REQUIRED ACTION
According to the interview with Craig Finn, who generally writes the music for The Hold Steady?

SUPPLIED PASSAGE
INTERVIEW: Craig Finn

INTERVIEW: Craig Finn

craig finn 2Craig Finn and his band, The Hold Steady, have pretty much soundtracked my life over the past decade, so when I was offered an interview with the great man, the answer was only ever going to be “Yes!”, even though I had just twenty minutes to prepare my questions and a lot of frantic scrabbling ensued. My five year old son, Stefan, bought me a smidgeon more time, as he was vocal in his desire to tell Craig how much he loved the song ‘Going To A Show‘ (“over 100%!”) and the singer gracefully obliged with a short chat – “Always nice to reach out to the younger generation, I think”.
Frivolities out of the way, we got down to the more pressing matters of 9/11, former colleagues, and, of course, his excellent new album, ‘Faith In The Future‘…

I’d have thought that, with a voice as distinctive as yours, it would be difficult to distinguish your solo work from your output with The Hold Steady, yet somehow, it sounds completely different. How?!!

Thanks, I really appreciate that. Can I just say that the UK on the whole has always been a really amazing, hugely supportive country that embraced the kind of storytelling that we do very early on, and I’m so grateful for that. People do ask me all the time how I know which is a Hold Steady song and which ones are solo. I think there are a couple of answers to that. For one, in The Hold Steady, I just write the lyrics. The music is generally Tad (Kubler), but I will have some input – it’s mainly a case of fitting my words around what’s been written. For my solo stuff, I generally write both. Secondly, from the get-go, when I met with Josh Kaufman, we made this decision to do something more ‘age appropriate’ with the new album. Something that, as a 44 year old, seemed natural, and also hopefully more elegant and hopeful.

They’re a lot more laid back, in general, than Hold Steady songs…

Yeah, we also made a decision to work on the mellow songs to let the narratives shine through. You wouldn’t necessarily notice, but there were no drumsticks used at all on ‘Faith In The Future‘; it was all brushes and very few cymbals, which gave it a very different attack and allowed the songs to come through. The stories drove the song, you know? Most of the album was just me and Josh. Just two of us, and sometimes Joe, so the arrangements are pretty sparse and unadorned. And that’s a lot easier than having to say to a band member “OK, you’re not needed on this one”!

Despite the differences, quite a few of the new songs do feel like they are about peripheral characters in the world of Holly, Gideon and co (who feature prominently in much of The Hold Steady’s work)…

I always like writing new characters – in fact I think four of the songs on the new record have people’s names in the title! – because it frees you up from doing something confessional. I read a great quote recently that said “All novelists have just one character…and that is themselves”, and I think that’s true – there’s probably a part of myself that’s in every character I write, but you know, if I was writing purely about myself, all my songs would be just about going to the grocery store or walking to the post box! I feel like I should be writing about bigger things than that and that’s what these characters help me to do.

DATASET CONTENT
Computed values

tetragonal Ge2SeTe (P4/mmm), at p = 1.5 GPa / r2SCAN / change in volume: -2.461 %
monoclinic PbHgAuSb2 (Cm) / PBEsol / mean distance from the Sb site to its first shell of neighbours: 2.837 Å
KCu4Se3 (P4/mmm) / PET-OMAD-S (machine-learned potential) / volume: 19 Å³ per atom
trigonal InCu2ScO4 (P-3m1) / PBEsol (remark: doubtful) / hole mass (harmonic mean over directions): 2.681 m_e
orthorhombic AlCuAgPt (Pmmm) / LDA / energy of formation: -0.4 eV per atom
cuprite (red copper oxide) / PBE (remark: without LO-TO splitting) / top optical phonon: 609 cm⁻¹ [experimental value: highest zone-centre phonon = 637 cm⁻¹ (Γ4- (Γ15-) mode)]
B2 iron monoaluminide, +1% equibiaxial strain in (110) / PBEsol / volume: 12 Å³ per atom [experimental value: unstrained FeAl (Pm-3m): volume = 12.32 Å³/atom (diffraction)]
tetragonal Ni3PdFe2Mn2 (P4mm), +1.5% uniaxial deformation along [001] / PBEsol / mean transverse strain: -0.719 %
tetragonal BiGeSbTe4 (I-4m2), in the unit cell of InGeSbTe4 / PBEsol / mean distance to the nearest neighbour: 2.927 Å / mean distance from the Bi site to its 6 nearest neighbours: 3.012 Å
antiperovskite Na3OCl, in the unit cell of Na3OBr / r2SCAN (remark: doubtful) / hole mass (harmonic mean over directions): 2.025 m_e
Ti3Mo3C4Si2 (P3m1), +0.8% biaxial strain in the (0001) plane / PBEsol / density of states within about 0.4 eV of the Fermi level: 0.494 states/eV per atom / energy relative to the unstrained cell: 1.272 meV/atom / mean in-plane stress, positive in tension: 2.650 GPa
orthorhombic Ga2PAs (Pmn21), -1% equibiaxial strain in (001) / LDA+SOC / mean electron mass: 0.06 electron masses
trigonal magnesium germanium diarsenide (P3m1) / PBEsol+D3 / density of states within about 0.2 eV of the Fermi level: 0.275 states/eV per atom / mean Fermi velocity: 2.918 10⁵ m/s
ferroelectric orthorhombic zirconium(IV) oxide, -1% equibiaxial strain in (001) / GW (G0W0 from PBE) / theoretical smallest direct gap: 5.447 eV [experimental value: unstrained ZrO2 (monoclinic, P21/c): smallest direct gap = 5.3 eV (electron energy loss spectroscopy)]
η-Sn4Au (Ccce), +1.5% equibiaxial strain in (010) / r2SCAN / volume: 26 Å³ per atom [experimental value: unstrained Sn4Au (Aea2): volume = 24.84 Å³/atom (diffraction)]
monoclinic NiPd (C2/m) / PBE / density of states within about 0.2 eV of the Fermi level: 1.554 states/eV per atom / mean Fermi velocity: 2.298 10⁵ m/s / spin polarisation near the Fermi level: -78.30 % / largest spin moment on one atom: 0.807 μB
WZ indium monophosphide / PBE / shear modulus (Hill average): 30.94 GPa / Young's modulus (Hill average): 79.10 GPa / elastic constant C11: 104.5 GPa / elastic constant C12: 42.27 GPa / elastic constant C13: 30.57 GPa [experimental value: InP (zincblende, F-43m): shear modulus = 36.5 GPa (isotropic polycrystal average), Young's modulus = 92 GPa (single crystal, 300 K, any direction within (111) plane, derived from measured elastic constants, ultrasound velocity)]
orthorhombic GeSiO4 (Cmmm), +3% uniaxial deformation along [010] / GW (G0W0 from PBEsol) / theoretical smallest direct gap: 4.786 eV
trigonal ZnCdTe2 (P3m1), -3% uniaxial deformation along [11-20] / PBE / hole mass (harmonic mean over directions): 0.172 m_e / energy relative to the unstrained cell: 4.507 meV/atom / uniaxial stress, positive in tension: -1.413 GPa
ScBi2SbSe2Te4, freestanding sheet, isotropic in-plane strain of +3% / HSE06 / theoretical band gap: 1.2 eV
BaSrHf2O6 (Amm2) / PBE (remark: doubtful) / volume: 14 Å³ per atom
rhombohedral V2BiTaLi4O12 (R3), +2.4% equibiaxial strain in (0001) / r2SCANh / theoretical smallest direct gap: 2.674 eV
monoclinic Nb5HfN6 (C2/m), +1.5% uniaxial deformation along [100] / PBE / lattice constant a: 16.48 Å / lattice constant b: 3.099 Å / lattice constant c: 5.485 Å / density: 9.099 g/cm³ / mean distance to the nearest neighbour: 2.200 Å / shortest distance from Hf to its first shell of neighbours: 2.168 Å
WCu (P4/nmm) / PBEsol / volume: 14 Å³ per atom
rhombohedral Mn2KAs2O8 (R-3) / PBE+U / lattice constant a: 5.123 Å / lattice constant c: 27.02 Å
monoclinic W4S5Se3 (Cm), (100) in-plane biaxial strain of +3%, no out-of-plane cell relaxation / GFN1-xTB (tight binding) / theoretical smallest direct gap: 1.649 eV
rhombohedral cadmium(II) carbonate (R-3c), in the unit cell of MnCO3 / PBE / shear modulus (Hill average): 35.90 GPa / Young's modulus (Hill average): 100.4 GPa / elastic constant C11: 269.9 GPa / elastic constant C12: 167.5 GPa / elastic constant C13: 145.5 GPa
trigonal Sn2CuCoNb2 (P3m1), ε = +4.5% along [1-100], all other strain components zero / PBE / density of states within about 0.2 eV of the Fermi level: 0.893 states/eV per atom / energy relative to the unstrained cell: 20.90 meV/atom / uniaxial stress, positive in tension: 7.800 GPa
monoclinic V2NbHfO8 (C2/m), (100) in-plane biaxial strain of +2.4%, no out-of-plane cell relaxation / RPBE / largest spin moment on one atom: 1.504 μB
AcH2 (Fm-3m), -0.75% uniaxial strain along [111] / r2SCAN / volume: 17 Å³ per atom
cubic Ga4Mn (Im-3m), (001) in-plane biaxial strain of +2.4%, no out-of-plane cell relaxation / PBEsol / largest spin moment on one atom: 1.172 μB / mean in-plane stress, positive in tension: 5.190 GPa [experimental value: unstrained Ga4Mn (cubic PtHg4 type, Im-3m): ordered moment = 0.8 μB (for Mn, 1.5 K, neutron powder diffraction)]
monoclinic GaGeSiO6 (P2) / MACE-MPA-0 (machine-learned potential) / volume: 17 Å³ per atom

DFT results

BaZn₅ [Cmcm], Cd_Zn (site 2 of 3), 1 in 20; optB88-vdW (remark: doubtful: it includes the strain energy of another functional's geometry); substitutional energy: 0.19 eV
BBe₄ [P4/nmm], Zn_Be (11-fold site), 2.5% Zn; r2SCAN; near-Fermi-level density of states (DOS, window half-width ≈ 0.4 eV): 0.083 states/eV per atom
InN₈Sc₅Y₂ [P4/mmm]; r2SCAN+D3(BJ)-ATM; computed maximum gap around the Fermi energy: 0.625 eV; computed HOMO-LUMO gap: 0.625 eV
BrMgSbSe₂, (110) thin film, about 11 Å thick (on the ordered crystal's own axes); HSE06; ionisation energy: 6.22 eV
TaTe2H [R3m]; r2SCAN+D3(BJ); lattice parameter a: 3.589 angstrom; unit-cell parameter c: 21.97 angstrom
AgCu₂GaS₄ [I4̄2m], As_S, 1 in 16; r2SCAN; substitutional energy: 1.18 eV
Ag3CuIn [Pnma], (100) surface, 10.5 Å film; r2SCAN; E_vac − EF: 4.24 eV
Ni₄Rh(110) surface [I4/mmm], 5.4 Å film; HSE06 (remark: doubtful: the run may have ended in a false, metastable or unconverged electronic or spin state); near-Fermi-level density of states (DOS, window half-width ≈ 0.2 eV): 0.231 states/eV per atom; spin polarization P close to the Fermi level: -10.82 %; highest spin moment of any atom: 1.253 μ_B
Mn8CN [Fm-3m]; PBEsol (remark: doubtful); near-Fermi-level density of states (DOS, window half-width ≈ 0.4 eV): 0.927 states/eV per atom; spin polarization P close to the Fermi level: 47.70 %; highest spin moment of any atom: 3.098 μ_B; energy of mixing ΔE_mix (reference states: Mn₄N and Mn₄C, both in space group Pm3̄m): 0.471 meV/atom
Ge₂V [P6₂22]; PET-MAD-S 1.6 (machine-learned potential); average volume per atom: 14.3 Å3/atom
D022 Pd₃V [I4/mmm], Ti_V, 1 in 8; r2SCAN+D3(BJ)-ATM; near-Fermi-level density of states (DOS, window half-width ≈ 0.4 eV): 0.827 states/eV per atom; spin polarization P close to the Fermi level: 32.30 %; highest spin moment of any atom: 1.507 μ_B
Ta6MnFeIr8 [Immm]; r2SCAN; mass density: 18.44 g/cm3; nearest-neighbor distance averaged over all atoms: 2.681 angstrom; lattice parameter a: 7.476 angstrom; unit-cell edge length b: 8.033 angstrom; unit-cell parameter c: 8.201 angstrom; mean bond length at the Mn site for 12-fold coordination: 2.773 angstrom
Cs₂Hg₃I₈ [Cm], neutral V_I (site 2 of 5), 26-atom cell; r2SCAN0; computed HOMO-LUMO gap: 1.955 eV; total magnetization of the cell: 1 μ_B; highest spin moment of any atom: 0.293 μ_B
Ag₂La₃Pt₇ [C2/m], neutral V_Ag, 36-atom cell, from the pure elements; HSE06 (remark: doubtful: it includes the strain energy of another functional's geometry); E_form: -0.30 eV
K2Cd2STe2 [C2/m]; r2SCAN; average volume per atom: 33.6 Å3/atom
ScNi2Ge3 [I4/mmm], (001) surface, 11.9 Å film; HSE06; near-Fermi-level density of states (DOS, window half-width ≈ 0.2 eV): 0.489 states/eV per atom
Fe₄Ni₅Pt₃ [P4/mmm], neutral V_Ni (next to 4 Fe, 4 Ni and 4 Pt), 48-atom cell, from the pure elements; PBEsol; E_form: 1.78 eV
BaFe2Si2 [I4/mmm], (101) surface, 7.6 Å film; HSE06 (remark: doubtful: it includes the strain energy of another functional's geometry); specific surface energy: -0.46 J m⁻²
CoNiSb₂Zr₂ [Fdd2], Fe_Co, 1 in 4; HSE12s; near-Fermi-level density of states (DOS, window half-width ≈ 0.4 eV): 0.307 states/eV per atom
Ba₂CdF₂Se₂ [P4̄m2], neutral V_Ba, 28-atom cell; MS-B86bl (remark: doubtful: the moment doesn't fit the electron count, so bands are partly filled on this k-mesh); computed maximum gap around the Fermi energy: 2.410 eV; computed HOMO-LUMO gap: 0.000 eV
infinite-layer CaCuO₂, S_O, 1 in 16; HSE06; near-Fermi-level density of states (DOS, window half-width ≈ 0.4 eV): 0.138 states/eV per atom
Au₂IrMg₃(110) surface [P4/mmm], 13.4 Å film; LDA; near-Fermi-level density of states (DOS, window half-width ≈ 0.2 eV): 0.401 states/eV per atom
Cu₃Ni(110) surface [P4/mmm], 5.3 Å film; PET-OMat-S (machine-learned potential); specific surface energy: 1.84 J m⁻²
Ag₇Al [P4/mmm]; r2SCAN+rVV10 (remark: doubtful); near-Fermi-level density of states (DOS, window half-width ≈ 0.4 eV): 0.287 states/eV per atom
Bi₄Ca₂MgZn [I4̄m2], neutral V_Ca, 32-atom cell; HSE06 (remark: doubtful); near-Fermi-level density of states (DOS, window half-width ≈ 0.4 eV): 0.220 states/eV per atom
CdGe₂La₈Mg₅ [I4/mmm]; PET-OMAD-S (machine-learned potential); formation energy from the elements: -0.38 eV per atom
BaMnPF [P4/nmm], neutral P interstitial, 32-atom cell, from the pure elements; SOGGA11 (remark: doubtful: it includes the strain energy of another functional's geometry); E_form: 2.78 eV
Ca₂Mg₃Zn(101̄0) surface [P6₃/mmc], 10.6 Å film; LDA; E_vac − EF: 3.09 eV
AuBa₂Se [Cmcm]; HSE06; near-Fermi-level density of states (DOS, window half-width ≈ 0.4 eV): 0.521 states/eV per atom
Co₃Ni₃W₂(101̄0) surface [R32], 9.7 Å film; MACE-MPA-0 (machine-learned potential); specific surface energy: 2.71 J m⁻²
CdHg₂Te₄Zn [P1]; r2SCAN; lattice parameter a: 4.556 angstrom; unit-cell edge length b: 7.901 angstrom; unit-cell parameter c: 7.908 angstrom
C₃GeSi₄(010) surface [Pmn2₁], 11.5 Å film; r2SCAN+D3(BJ); specific surface energy: 1.53 J m⁻²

First-principles data

t-HfO$_2$ by r2SCAN => m$_h$* (harmonic average over directions) 1.159 m0
SnGe$_2$SiO$_8$ in #35 by rigid-ion Morse (force field) => volume per atom 9.7 A^3/atom
Fe$_3$Co$_7$ in #38 by PBEsol => electronic density of states near the Fermi level (within about 0.2 eV) 1.261 states/eV per atom, degree of spin polarisation around E$_F$ -35.27 %, maximum atom-resolved spin moment 2.331 μ_B
VReTe4, sheet by PBE => electron band mass 0.80 m0
Cd$_2$SSe in #160, +1.5% biaxial strain parallel to (0001) by WC => calculated band gap 0.57 eV
Lu$_4$PdGe$_8$ in #25, at 5 GPa by r2SCAN => electronic density of states near the Fermi level (within about 0.4 eV) 0.305 states/eV per atom
TiN by PBEsol => K$_0$ 302 GPa; vs experiment: bulk modulus 292 GPa
ScZnInO$_4$ in #160, +0.75% biaxial strain parallel to (11-20) by PBEsol => calculated E$_g$^dir 1.736 eV
Te in #221, R-3m starting geometry by rVV10 => volume per atom 33.9 A^3/atom; vs experiment: Te (P3221): volume 33.77 Å³/atom (diffraction)
CdHgSSe in #156, uniaxially strained by -1.6% along [0001] by PBEsol => E$_{strained}$ − E$_{unstrained}$ 1.402 meV/atom, uniaxial stress σ (positive in tension) -0.982 GPa
AgNaF$_2$ in #166 by PBEsol => heat of formation -1.79 eV/atom
CoC2N2S2, sheet, +2% biaxial strain in its plane by PBE => maximum atom-resolved spin moment 0.765 μ_B
WNbTe4, sheet by RPBE => work function 4.87 eV
ZrSnO$_4$ in #164, -0.75% biaxial strain parallel to (0001) by HSE06@PBE => calculated band gap 3.77 eV
BaPbCuO$_3$ in #44, at 2.5 GPa by PBE => electronic density of states near the Fermi level (within about 0.2 eV) 0.129 states/eV per atom
AlOCl, 2D form, with the lattice vectors of VOCl by PBEsol => CBM depth below vacuum 2.80 eV
TaVC2 in P-6m2, +2% uniaxial strain along [0001] by PET-OMat-S (machine-learned potential) => volume per atom 10.2 A^3/atom
Ga$_4$PBi$_2$Sb in #121, uniaxially strained by +1.5% along [001] by PBE => volume per atom 29.2 A^3/atom
Mg3SSeTe in P3m1 by PBE => m$_h$* (harmonic average over directions) 0.519 m0
HfSSe, 2D form by WC+SOC => electron band mass 0.32 m0
tetragonal perovskite SrRuO$_3$ in #140 by PBE => cell length a 5.562 angstrom, c-axis length 8.033 angstrom, crystallographic density D$_x$ 6.327 g/cm^3, mean distance to the closest neighbouring atom 2.115 angstrom, minimum first-shell distance around O 2.000 angstrom, longest O–neighbour distance in the first coordination sphere 2.008 angstrom; vs experiment: SrRuO3 (orthorhombic, Pnma): density 6.484 g/cm³
FeOCl in #13, uniaxially strained by -1.5% along [100] by HSE03 (remark: doubtful: it includes the strain energy of another functional's geometry) => E$_{strained}$ − E$_{unstrained}$ -4.214 meV/atom
Zn$_6$B$_2$C$_3$O$_3$ in #25 by LDA => heat of formation -0.08 eV/atom
rock-salt InN in Fm-3m by GFN1-xTB (tight binding) => modulus of rigidity (Hill average) 72.35 GPa, Hill-averaged Young's modulus 182.0 GPa, C11 290.4 GPa, C12 42.49 GPa, C44 49.67 GPa, Hill-averaged Poisson ratio 0.258
MnAu$_2$ in #139 by LDA => total magnetic moment per atom 1.31 μB/atom; vs experiment: saturation moment per atom 1.16 μB (tetragonal, in a saturating field, field-induced ferromagnetic state, extrapolated to infinite field and 0 K, magnetization)
Ga$_3$SbB$_2$N$_6$ in #156, with the lattice vectors of Ga$_3$AlB$_2$N$_6$ by vdW-DF-C09 => electronic density of states near the Fermi level (within about 0.4 eV) 0.259 states/eV per atom
Cd3ZnSe2Te2 in P3m1 by SevenNet-0 (machine-learned potential) => volume per atom 31.3 A^3/atom
AuGaTe$_2$ in #123, P4/mmm configuration, 50% heteroatomic pairs by MS2 => electronic density of states near the Fermi level (within about 0.4 eV) 0.426 states/eV per atom
RuWNiAl in #216 by WC => calculated band gap 0.00 eV
magnesium hafnium phosphide (MgHfP2) in R-3m by PBE => lowest ω$_{opt}$(Γ) (< 0 if imaginary) 133.3 cm⁻¹
YCd$_3$ in #225, at 2 GPa by PBEsol => volume per atom 21.3 A^3/atom; vs experiment: YCd3 (Fm-3m) at ambient pressure: volume 25.45 Å³/atom (diffraction)
Mn$_3$Co$_2$Ni in #123 by LDA (VWN) => total magnetic moment per atom 2.11 μB/atom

THE COMPLETED TASK
Tad Kubler